PENALTIES = defaultdict(int, {'√':7, '!':5, '.':1, '^':3, '/':1, '-':1})
        
def weight(exp: str) -> int: return len(exp) + sum(PENALTIES[c] for c in exp)


# I'll define a function to print a table of consecutive integers (starting at 0) that can be made by a sequence of numbers:

# In[27]:


def show(numbers: tuple, upto=10000, clear=True):
    """Print expressions for integers from 0 up to limit or the first unmakeable integer."""
    if clear: expressions.cache_clear() # To free up memory
    print('{:,} entries for {}\n'.format(len(expressions(numbers)), numbers))
    for i in range(upto + 1): 
        if i not in expressions(numbers):
            return i
        print('{:4} = {}'.format(i, unbracket(expressions(numbers)[i])))
              
def unbracket(exp: str) -> str:
    "Strip outer parens from exp, if they are there"
    return (exp[1:-1] if exp.startswith('(') and exp.endswith(')') else exp)


# In[28]:


get_ipython().run_line_magic('time', 'show((4, 4, 4, 4))')


# We can also solve the "2016 with four fours" puzzle:

# In[29]:


expressions((4, 4, 4, 4))[2016]


# In a [separate video](https://www.youtube.com/embed/Noo4lN-vSvw), Alex Bellos shows  how to form **every** integer from 0 to infinity using four 4s, if the square root and `log` functions are allowed. The solution comes from Paul Dirac (although [Dirac originally developed it](https://nebusresearch.wordpress.com/2014/04/18/how-dirac-made-every-number/) for the "four 2s" problem).
# 
# Donald Knuth has [conjectured](https://www.tandfonline.com/doi/abs/10.1080/0025570X.1964.11975546) that with floor, square root and factorial, you can make any positive integer with just **one** 4.
# 
# Below are some popular variants:
# 
# # Four 2s

# In[30]:


show((2, 2, 2, 2))


# # Four 9s

# In[31]:


show((9, 9, 9, 9))


# # Four 5s

# In[32]:


show((5, 5, 5, 5))


# # Five 5s 

# In[33]:


get_ipython().run_line_magic('time', 'show((5, 5, 5, 5, 5), False)')


# 
# # Countdown to 2018
# 
# One  more thing: On January 1 2018, [Michael Littman](http://cs.brown.edu/~mlittman/) posted this:
# 
# > 2+0+1×8, 2+0-1+8, (2+0-1)×8, |2-0-1-8|, -2-0+1×8, -(2+0+1-8), sqrt(|2+0-18|), 2+0+1^8, 20-18, 2^(0×18), 2×0×1×8... Happy New Year!
# 
# Can we replicate that countdown?
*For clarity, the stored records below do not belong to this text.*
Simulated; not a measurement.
{"series": "Exchange of hydroxide, oxide or water for C₃H₆O₃, to give Si(IV) with 1 × L-lactate, at a net charge of q", "what_changes": "the net charge q, by protons", "about": "These values are gathered from the members' own records, and the series may have further members that aren't given here. A pair of members is compared in the methods that have both. The methods disagree on it if two put it in opposite orders, each by more than any stated margin, and it's otherwise too close to tell if one is within that margin. Signs are counted likewise. A percentage is null where the mean size is within the margin. Agreement between methods doesn't show that they're right.", "quantities": [{"quantity": "log₁₀ K of exchange, with 12 outer waters", "methods_and_checks": ["Single points in def2-TZVPD and SMD water, with any CCSD(T) near its basis limit, on B3LYP-D4's structures and vibrations of the lowest forms that a learned potential proposed, at 25 °C. Any CCSD(T) has ωB97M-V's outer waters. All methods share their arrangements, which scatter by about 6 kJ/mol a solute, so small differences between members may be chance. We found too few measured constants of this sort to check it. As a rough guide, this is the check of our binding constants. Against 287 binding constants that were measured, or follow from measured constants, ωB97M-V's values with 12 outer waters were 1.8 powers of ten off on average (52% of their mean size), with a mean error of +0.6."], "members": [{"member": "q = 0", "note": "[Si(OH)₄] + C₃H₆O₃ ⇌ [Si(C₃H₅O₃)(OH)₃] + H₂O.", "ωB97M-V": -2.5, "PBE0-D3(BJ)": -1.6, "r²SCAN-D4": -2.5, "CCSD(T)": -2.7}, {"member": "q = −1", "note": "[SiO(OH)₃]⁻ + C₃H₆O₃ ⇌ [Si(C₃H₄O₃)(OH)₃]⁻ + H₂O.", "ωB97M-V": 6.2, "PBE0-D3(BJ)": 4.0, "r²SCAN-D4": 3.9, "CCSD(T)": 6.2}, {"member": "q = −2", "note": "[SiO₂(OH)₂]²⁻ + C₃H₆O₃ ⇌ [SiO(C₃H₄O₃)(OH)₂]²⁻ + H₂O.", "ωB97M-V": 7.0, "PBE0-D3(BJ)": 6.1, "r²SCAN-D4": 4.2, "CCSD(T)": 7.1}], "agreement": {"margin": 0.5, "all methods": {"on_each_member's_sign": {"agree": 3, "disagree": 0}, "on_each_pair's_order": {"agree": 2, "disagree": 0, "too_close_to_tell": 1}}, "PBE0-D3(BJ) against ωB97M-V": {"on_each_member's_sign": {"agree": 3, "disagree": 0}, "on_each_pair's_order": {"agree": 3, "disagree": 0}, "mean_difference": -0.733, "mean_absolute_difference_as_percent_of_the_mean_size": 25.5, "mean_absolute_difference_in_changes_between_members_as_percent_of_their_mean_size": 32.6}, "r²SCAN-D4 against ωB97M-V": {"on_each_member's_sign": {"agree": 3, "disagree": 0}, "on_each_pair's_order": {"agree": 2, "disagree": 0, "too_close_to_tell": 1}, "mean_difference": -1.7, "mean_absolute_difference_as_percent_of_the_mean_size": 32.5, "mean_absolute_difference_in_changes_between_members_as_percent_of_their_mean_size": 29.5}, "CCSD(T) against ωB97M-V": {"on_each_member's_sign": {"agree": 3, "disagree": 0}, "on_each_pair's_order": {"agree": 3, "disagree": 0}, "mean_difference": -0.0333, "mean_absolute_difference_as_percent_of_the_mean_size": 1.9, "mean_absolute_difference_in_changes_between_members_as_percent_of_their_mean_size": 3.2}}}, {"quantity": "log₁₀ K of exchange, with no outer waters", "methods_and_checks": ["Single points in def2-TZVPD and SMD water, with any CCSD(T) near its basis limit, on B3LYP-D4's structures and vibrations of the lowest forms that a learned potential proposed, at 25 °C. We found too few measured constants of this sort to check it. As a rough guide, this is the check of our binding constants. Against 287 binding constants that were measured, or follow from measured constants, ωB97M-V's values with no outer waters were 8.1 powers of ten off on average (232% of their mean size), with a mean error of +8.0."], "members": [{"member": "q = 0", "note": "[Si(OH)₄] + C₃H₆O₃ ⇌ [Si(C₃H₅O₃)(OH)₃] + H₂O.", "ωB97M-V": -2.3, "PBE0-D3(BJ)": -2.8, "r²SCAN-D4": -2.7, "LC-ωPBE-D3(BJ)": -2.5, "CCSD(T)": -2.5}, {"member": "q = −1", "note": "[SiO(OH)₃]⁻ + C₃H₆O₃ ⇌ [Si(C₃H₄O₃)(OH)₃]⁻ + H₂O.", "ωB97M-V": 10.0, "PBE0-D3(BJ)": 9.9, "r²SCAN-D4": 9.9, "LC-ωPBE-D3(BJ)": 10.6, "CCSD(T)": 10.0}, {"member": "q = −2", "note": "[SiO₂(OH)₂]²⁻ + C₃H₆O₃ ⇌ [SiO(C₃H₄O₃)(OH)₂]²⁻ + H₂O.", "ωB97M-V": 14.3, "PBE0-D3(BJ)": 14.8, "r²SCAN-D4": 14.9, "LC-ωPBE-D3(BJ)": 14.6, "CCSD(T)": 14.4}], "agreement": {"margin": 0.5, "all methods": {"on_each_member's_sign": {"agree": 3, "disagree": 0}, "on_each_pair's_order": {"agree": 3, "disagree": 0}}, "PBE0-D3(BJ) against ωB97M-V": {"on_each_member's_sign": {"agree": 3, "disagree": 0}, "on_each_pair's_order": {"agree": 3, "disagree": 0}, "mean_difference": -0.0333, "mean_absolute_difference_as_percent_of_the_mean_size": 4.1, "mean_absolute_difference_in_changes_between_members_as_percent_of_their_mean_size": 6.0}, "r²SCAN-D4 against ωB97M-V": {"on_each_member's_sign": {"agree": 3, "disagree": 0}, "on_each_pair's_order": {"agree": 3, "disagree": 0}, "mean_difference": 0.0333, "mean_absolute_difference_as_percent_of_the_mean_size": 4.1, "mean_absolute_difference_in_changes_between_members_as_percent_of_their_mean_size": 6.0}, "LC-ωPBE-D3(BJ) against ωB97M-V": {"on_each_member's_sign": {"agree": 3, "disagree": 0}, "on_each_pair's_order": {"agree": 3, "disagree": 0}, "mean_difference": 0.233, "mean_absolute_difference_as_percent_of_the_mean_size": 4.1, "mean_absolute_difference_in_changes_between_members_as_percent_of_their_mean_size": 4.8}, "CCSD(T) against ωB97M-V": {"on_each_member's_sign": {"agree": 3, "disagree": 0}, "on_each_pair's_order": {"agree": 3, "disagree": 0}, "mean_difference": -0.0333, "mean_absolute_difference_as_percent_of_the_mean_size": 1.1, "mean_absolute_difference_in_changes_between_members_as_percent_of_their_mean_size": 1.8}}}, {"quantity": "the product's shortest bond from the centre to that ligand, in Å", "methods_and_checks": ["B3LYP-D4 in C-PCM water, with no outer waters."], "members": [{"member": "q = 0", "note": "In [Si(C₃H₅O₃)(OH)₃].", "B3LYP-D4": 1.634}, {"member": "q = −1", "note": "In [Si(C₃H₄O₃)(OH)₃]⁻.", "B3LYP-D4": 1.684}, {"member": "q = −2", "note": "In [SiO(C₃H₄O₃)(OH)₂]²⁻.", "B3LYP-D4": 1.676}]}]}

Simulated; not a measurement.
{"formula": "Rb3MnF7", "space_group": "P4/mbm", "property": "refractive index and optical absorption", "method": {"name": "r²SCAN+U by independent particles, moved to HSE06's gap, without excitons, local fields, phonons or spin–orbit coupling", "program": "dft", "known_error": "We have no test on magnets, and in our tests on 54 other crystals with direct gaps over 1.2 eV, it missed the refractive index measured below the gap by 3% on average."}, "notes": ["In a magnet one shift for all transitions is crude, and those within an ion's own shell, which colour many such crystals, are missing.", "The onsets share the error of HSE06's gap. In our tests on 44 magnetic insulators of 3d metals, HSE06 missed the measured gap, mostly an edge of absorption, by 0.7 eV on average, and was usually too wide.", "The remaining notes are on the crystal's structure and ground state.", "In our tests on five chlorides and bromides, the gap in r²SCAN with a U was up to 1.5 eV too narrow. We have tested no fluoride, whose gap may be several eV too narrow.", "r²SCAN+U can choose the wrong magnetic order, or give one to a crystal that really has none."], "caution": "Some of these results are doubtful; see the notes after them.", "values": {"refractive_index_at_long_wavelengths": 1.53, "electronic_permittivity": 2.33, "refractive_index_at_589_nm": 1.54, "refractive_index_at_589_nm_by_polarisation": {"across c": 1.54, "along c": 1.55}, "birefringence_at_long_wavelengths": 0.005, "birefringence_at_589_nm": 0.005, "abbe_number": 47, "onset_of_direct_absorption_at_1_per_μm_eV": 5.07, "onset_above_band_gap_eV": 0.93, "onset_of_direct_absorption_at_10_per_μm_eV": 5.76, "direct_absorption_at_589_nm_per_μm": 0, "efficiency_of_an_ideal_solar_cell_0.5_μm_thick_by_direct_absorption_percent": 0.0}, "structure": {"cell": {"a": 7.989, "c": 5.881}, "sites": [["Rb", "2a", 0, 0, 0], ["Rb", "4h", 0.1897, 0.6897, 0.5], ["Mn", "2d", 0, 0.5, 0], ["F", "2b", 0, 0, 0.5], ["F", "4g", 0.1601, 0.6601, 0], ["F", "8k", 0.3881, 0.8881, 0.2207]], "relaxed_in": "r²SCAN+U (U = 1.7 eV on Mn)", "starting_structure": "a measured one from the Crystallography Open Database"}, "ground_state": {"method": "r²SCAN+U", "program": "dft", "energy_above_hull_meV_per_atom": 0, "magnetic_order": "ferromagnetic", "kind_of_order_is_decided_in_this_method": false}, "notes_on_the_results": {"notes": ["Every transition is moved up by 1.46 eV, which makes the least direct gap 4.16 eV, as in HSE06. That is also its band gap, to within 0.02 eV.", "The transition across r²SCAN+U's least direct gap, at Z, is forbidden or nearly so: its Kane energy 2|p|²/m is under 0.01 eV. The first transition at that point whose mean Kane energy is 1 eV or more lies 2.20 eV higher.", "Direct absorption that is under 1 per μm, but can still matter in a thick piece, begins at the least direct gap of 4.16 eV.", "Some polarisation reaches 1 per μm at 4.84 eV, but from 5.10 to 5.68 eV none does, and only at 5.73 eV do they all. By axis, it is first reached at 5.68 eV across c and 4.84 eV along c. In between, the strongest absorption falls back to 0.00 per μm, at 5.31 eV.", "Up to 11 eV, the mean ε₂, smoothed, has 5 peaks, of which the lowest in energy and the most prominent are 0.30 at 5.8 eV, 2.5 at 7.3 eV, 4.8 at 8.1 eV and 2.6 at 9.6 eV.", "A weaker band lies below the main absorption, and the onset at 1 per μm may be either's.", "The remaining notes are on the crystal's structure and ground state.", "The magnetic order is undecided, since the lowest states are too close to rank with confidence."]}, "run_times": {"this_property": ["HSE06 single point with band energies (22 atoms, 36 k-points, bands at 6 k-points, spin-polarised): 55 s on 16 vCPUs (AMD EPYC).", "r²SCAN+U single point with independent-particle optics, 2 runs (22 atoms, 128 k-points, spin-polarised): 37 s (1 k-point for the optics, 48 empty bands) and 6.8 min (86 empty bands) on 16 vCPUs (AMD EPYC).", "Together these used 2.2 vCPU-hours."]}}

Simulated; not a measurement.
{"formula": "CaRh2GaSi", "space_group": "P4/nmm", "property": "relaxed structure and formation energy", "method": {"name": "r²SCAN", "program": "dft", "known_error": "On alloys and other crystals with few anions or none in our tests, it missed measured formation enthalpies by 0.05 eV per atom and volumes by 1.5% on average. Its competing phases and elements may have used any of our builds. Put on one zero, their energies agreed within 0.13 meV per atom in nine of ten, but about one magnetic run in fifty ended in another state."}, "notes": ["A learned potential took the relaxation's first steps, and DFT finished it. No distortion of lower symmetry was looked for, except any that an order of spins or orbitals brings, so the crystal may be unstable against one.", "The hull is built from a list of measured and predicted phases of these elements, in the same method. Most of those were relaxed by a learned potential and then loosely by DFT, which in a few left the potential's cell as it was.", "In our tests the cohesive energies of 22 transition metals missed by 0.4 eV per atom on average, and a compound carries its elements' errors in proportion.", "The states at the Fermi level are averaged over about 0.1 eV.", "A label such as Rh1 counts that element's sites, in the structure's order.", "The formation energy is relative to fcc Ca, fcc Rh, α-Ga and diamond Si."], "values": {"formation_energy_eV_per_atom": -0.932, "energy_above_hull_meV_per_atom": 0, "cohesive_energy_eV_per_atom": 5.03, "band_gap_eV": 0.0, "states_at_fermi_level_per_eV_per_atom": 0.34, "unenhanced_sommerfeld_coefficient_mJ_per_K2_per_mol_of_atoms": 0.79, "density_g_per_cm3": 6.67, "volume_Å3_per_atom": 17.11, "magnetic_order": "none", "dimensions_of_bonding": 3, "is_polar": false, "nearest_neighbours_Å": {"Rh–Si": 2.36, "Rh–Ga": 2.52, "Ca–Rh": 3.12}, "neighbours": {"Ca": "8 Rh (4 at 3.12 and 4 at 3.23 Å), 4 Si at 3.19 Å and 4 Ga at 3.26 Å [1 more Si at 3.68 Å]", "Rh1": "4 Si at 2.39 Å, 4 Rh at 2.92 Å and 4 Ca at 3.23 Å", "Rh2": "1 Si at 2.36 Å, 4 Ga at 2.52 Å and 4 Ca at 3.12 Å", "Ga": "4 Rh at 2.52 Å, 4 Ga at 2.92 Å and 4 Ca at 3.26 Å [distorted cuboctahedron]", "Si": "5 Rh (1 at 2.36 and 4 at 2.39 Å) and 4 Ca at 3.19 Å [1 more Ca at 3.68 Å]"}, "shortest_distances_of_other_pairs_Å": {"Si–Si": 3.79}, "lowest_mixture_of_other_formulas": [{"formula": "CaRh2Ga2", "space_group": "I4/mmm", "share_of_atoms": 0.5, "formation_energy_eV_per_atom": -0.777, "structure_is_from": "OQMD"}, {"formula": "CaRh2Si2", "space_group": "I4/mmm", "share_of_atoms": 0.5, "formation_energy_eV_per_atom": -1.046, "structure_is_from": "the Materials Project"}], "energy_above_that_mixture_meV_per_atom": -21}, "structure": {"origin_choice": 2, "cell": {"a": 4.135, "c": 10.005}, "sites": [["Ca", "2c", 0.25, 0.25, 0.2479], ["Rh", "2a", 0.75, 0.25, 0], ["Rh", "2c", 0.25, 0.25, 0.6442], ["Ga", "2b", 0.75, 0.25, 0.5], ["Si", "2c", 0.25, 0.25, 0.8799]], "relaxed_in": "r²SCAN", "before_relaxation": {"source": "a calculated one from the Open Quantum Materials Database", "space_group": "P4/nmm", "origin_choice": 2, "cell": {"a": 4.162, "c": 10.116}, "sites": [["Ca", "2c", 0.25, 0.25, 0.2468], ["Rh", "2a", 0.75, 0.25, 0], ["Rh", "2c", 0.25, 0.25, 0.6455], ["Ga", "2b", 0.75, 0.25, 0.5], ["Si", "2c", 0.25, 0.25, 0.8797]]}}, "notes_on_the_results": {"notes": ["Another structure of this formula, one from OQMD in space group I4mm, lies 5 meV per atom above the crystal, which counts as a tie, and has nearly the same volume.", "No lower state came from starting with parallel spins."]}, "run_times": {"relaxation_and_ground_state": ["The learned potential PET-MAD, first guess at the structure, which DFT may not use (10 atoms): 13 s on 4 vCPUs (AMD EPYC).", "r²SCAN single point, 5 runs (10 atoms): from 8 s (196 k-points, light settings) to 15 s (576 k-points) on 4 vCPUs (AMD EPYC), summing to 57 s.", "r²SCAN relaxation (10 atoms, 256 k-points, 4 steps): 10 s on 16 vCPUs (AMD EPYC).", "r²SCAN single point with band energies (10 atoms, 256 k-points, bands at 144 k-points): 8 s on 16 vCPUs (AMD EPYC).", "Together these used 9.5 vCPU-minutes."]}}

For 2018 and for following years?

# In[34]:


show((2,0,1,8), 10)


# In[35]:


show((2,0,1,9), 10)


# Now we run into a problem. For the year 2020,  the two zeroes don't give us much to work with, and we can't make all the integers in the countdown. But I can turn a 0 into a 1 with `cos(0)`; maybe that will be enough? Let's try it. I'll modify `add_unary_expressions` to assign values for `sin` and `cos`:

# In[36]:


from math import sin, cos

def add_unary_expressions(result: dict, nesting_level=2) -> dict:
    "Add unary expressions: -v, √v and v! to result dict."
    for _ in range(nesting_level):
        for v in tuple(result):
            exp = result[v]
            if -v not in result:
                assign(result, -v, '-' + exp)
            if 0 < v <= 100 and 120 * v == round(120 * v): 
                assign(result, sqrt(v), '√' + exp)
            if 3 <= v <= 6 and v == int(v):
                assign(result, factorial(v), exp + '!')
            if abs(v) in (0, 45, 90, 180):
                assign(result, sin(v), 'sin(' + exp + ')')
                assign(result, cos(v), 'cos(' + exp + ')')
    return result

PENALTIES.update(s=1, i=1, n=1, c=1, o=1)


# In[37]:


show((2, 0, 2, 0), 10, clear=True) # Clear the cache so we get new results for (2, 0) etc.


# In[38]:


show((2, 0, 2, 1), 10)


# # What's Next?
# 
# One exercise would be adding even more operators, such as:
# 
# - **Floor and Ceiling**: `⌊5.5⌋` = 5, `⌈5.5⌉` = 6
# - **Nth root**: `3√8` = 2
# - **Percent**: `5%` = 5/100
# - **Repeating decimal**: `.4...` = .44444444... = 4/9
# - **Double factorial**: `9!!` = 9 × 7 × 5 × 3 × 1 = 945
# - **Gamma function**: `Γ(n)` = (n − 1)!
# - **Prime counting function**: `π(n)` = number of primes ≲ n; `π(5)` = 3
# - **Transcendental functions**: besides `sin` and `cos`, there's `log`, `tan`, `arcsin`, ...
# 
# In the [xkcd forum](http://forums.xkcd.com/viewtopic.php?f=14&t=116813&start=280) they got up to 298 for five fives, using the double factorial and π functions. What would you like to do?